The Labor-held NSW seats of Grayndler and Sydney, held by Tanya Plibersek, and the Victorian seats of Batman and Wills, being contested by Peter Khalil, are turning Green. Despite predictions that the Greens had peaked a few years ago, they are either holding or expanding their reach deep into Labor heartland.
The problem is largely demographic. Even a rudimentary analysis of Grayndler and Batman shows that when voters are analysed by professions, incomes and house prices, these seats have much in common with the safest Liberal seats. That is why longer-term Labor strategists see a contest between Liberals and Greens for many of these seats. Labor’s loss of the seat of Melbourne to the Greens’ Adam Bandt in 2010 was catastrophic. Labor is not even targeting Melbourne at this election. It is a lost cause. Labor’s vote in Melbourne has declined sharply since 1993. Once Lindsay Tanner retired, the seat fell to the Greens.
It is therefore no surprise that the battle being waged by Labor to fend off a Greens assault in Batman and Grayndler relies more on the individual personalities of the two candidates rather than the party’s philosophy and policies. For Albanese and Feeney to hold on, it is as if they have to run as anti-Labor candidates.
The problem for Feeney is that he has become the principal reason why voters are turning off Labor. The failure to disclose a $2.3 million negatively geared property in addition to struggling to explain Labor’s position on the schoolkids bonus, and leaving confidential talking points behind, has seen his prospects tumble.
The “Albo” brand is what is keeping Labor afloat in Grayndler. He has a large store of credibility that has been developed over two decades. Whether it is “fighting Tories”, spinning records as “DJ Albo” or promoting the “Albo Ale”, many voters seem to love it.
Labor is raising huge sums of money to invest in the Grayndler campaign and is throwing everything at winning the seat on the ground with a large volunteer effort: doorknocking, phone canvassing, street stalls.
But it is social media that is the key to winning over otherwise Greens voters.
Although Albanese has targeted his Greens opponent, Jim Casey, as a mad Trotskyist who wants to overthrow capitalism, Labor insiders fear this may not help to shift many votes. The party’s focus group research confirms that many Greens voters don’t care how loopy the Greens candidate is.
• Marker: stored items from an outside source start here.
Surrogate-model predictions for possibly hypothetical materials (not first-principles results):

ML-DFT (r2SCAN) predicts that Y5Ge4 (Pnma) has a CIELAB lightness L* of 73.
ML-DFT (r2SCAN) predicts that DyIrGa2 (Immm) has a CIELAB lightness L* of 75.
ML-DFT (r2SCAN) gives ScHf2Si (I4/mmm) a CIELAB lightness L* of 78.
ML-DFT (r2SCAN) predicts that La2Hf3Co (R-3m) has a CIELAB lightness L* of 82.
ML-DFT (r2SCAN) predicts that Rh8Au (I4/mmm) has a CIELAB lightness L* of 91.
ML-DFT (r2SCAN) predicts that Rh3CuIn4 (I4/mmm) has a CIELAB lightness L* of 73.
ML-DFT (r2SCAN) predicts that IrNi4Ru (F-43m) has a CIELAB lightness L* of 88.
ML-DFT (r2SCAN) predicts that SnIr3 (I4/mmm) has a CIELAB lightness L* of 83.
ML-DFT (r2SCAN) gives PaSe (Pmmm) a CIELAB lightness L* of 74.
ML-DFT (r2SCAN) gives Ca2GaSi (P63/mmc) a CIELAB lightness L* of 73.
ML-DFT (r2SCAN) predicts that BaPd4Hf (Cmmm) has a CIELAB lightness L* of 75.
ML-DFT (r2SCAN) predicts that Ni3Mg (P63/m) has a CIELAB lightness L* of 84.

compound & method & remark & band offset VBM(In$_{0.3125}$Al$_{0.375}$Ga$_{0.3125}$As) − VBM(Si$_{0.28125}$Ge$_{0.65625}$Sn$_{0.0625}$) [eV] \\
\hline
In$_{0.3125}$Al$_{0.375}$Ga$_{0.3125}$As/Si$_{0.28125}$Ge$_{0.65625}$Sn$_{0.0625}$ heterojunction, coherently strained to (001)-oriented InP & ML-HSE06 + SOC & this method failed a lab check & -0.64 \\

Compound & Functional & Unrelaxed work of separation [J/m²] \\
\hline
monolayer h-BN on TaS2 & ML-r2SCAN+rVV10 & 0.28 \\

Predictions of a model fitted to DFT for materials that may not exist (not calculations).

At the ML-r2SCAN+rVV10 with HSE06 band edges level, Be2C(111)/BeO(0001)A shows a valence band discontinuity ΔEv (positive if higher in Be2C) of 5.02 eV.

{"formula": "MgPdPt2O6", "sg": "#65", "xc": "ML-r2SCAN", "high-frequency dielectric constant": 8.4}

Labor’s biggest problem in Grayndler is refugees. Albanese has strongly backed Labor’s pledge to turn back asylum-seeker boats and support offshore processing.
It takes courage to advocate a policy he does not believe in and voted against at the party’s national conference last year.
In the end, preference deals between Labor, Liberals and the Greens will determine who wins Grayndler. In Sydney, Labor is almost certain that Plibersek will be returned. In Willis, Labor is quietly confident that Khalil can retain the seat. But if the Greens finish ahead of the Liberals and then receive Liberal preferences, Labor is in real trouble.
While Labor is fighting the Greens harder than ever, it will nevertheless need Greens preferences in a dozen other seats to defeat the Coalition. Labor is also concerned about seats such as in Richmond and Melbourne Ports, and longer-term in Fremantle, where preference deals in three-way contests will be vital.
Labor’s senior campaign operatives do not yet see a clear pathway to majority government. There are just too many seats with popular incumbent Coalition MPs who are effectively “sandbagging” their electorates. The improved Labor vote is mostly being felt in the party’s safest seats.
The concern within Coalition ranks is disaffected conservatives. For a range or reasons that include the retrospective changes to superannuation and the leadership change, they may be inclined to park their vote elsewhere at this election. The big question is how many seats will the government lose?
If the Coalition surrenders its parliamentary majority, would Labor seize government with the support of the Greens? For all the declarations that Labor will never do a deal with the Greens, many in the party see no alternative if 76 seats are within reach. The irresistible lure of political power could again see Labor get into bed with its Greens enemy.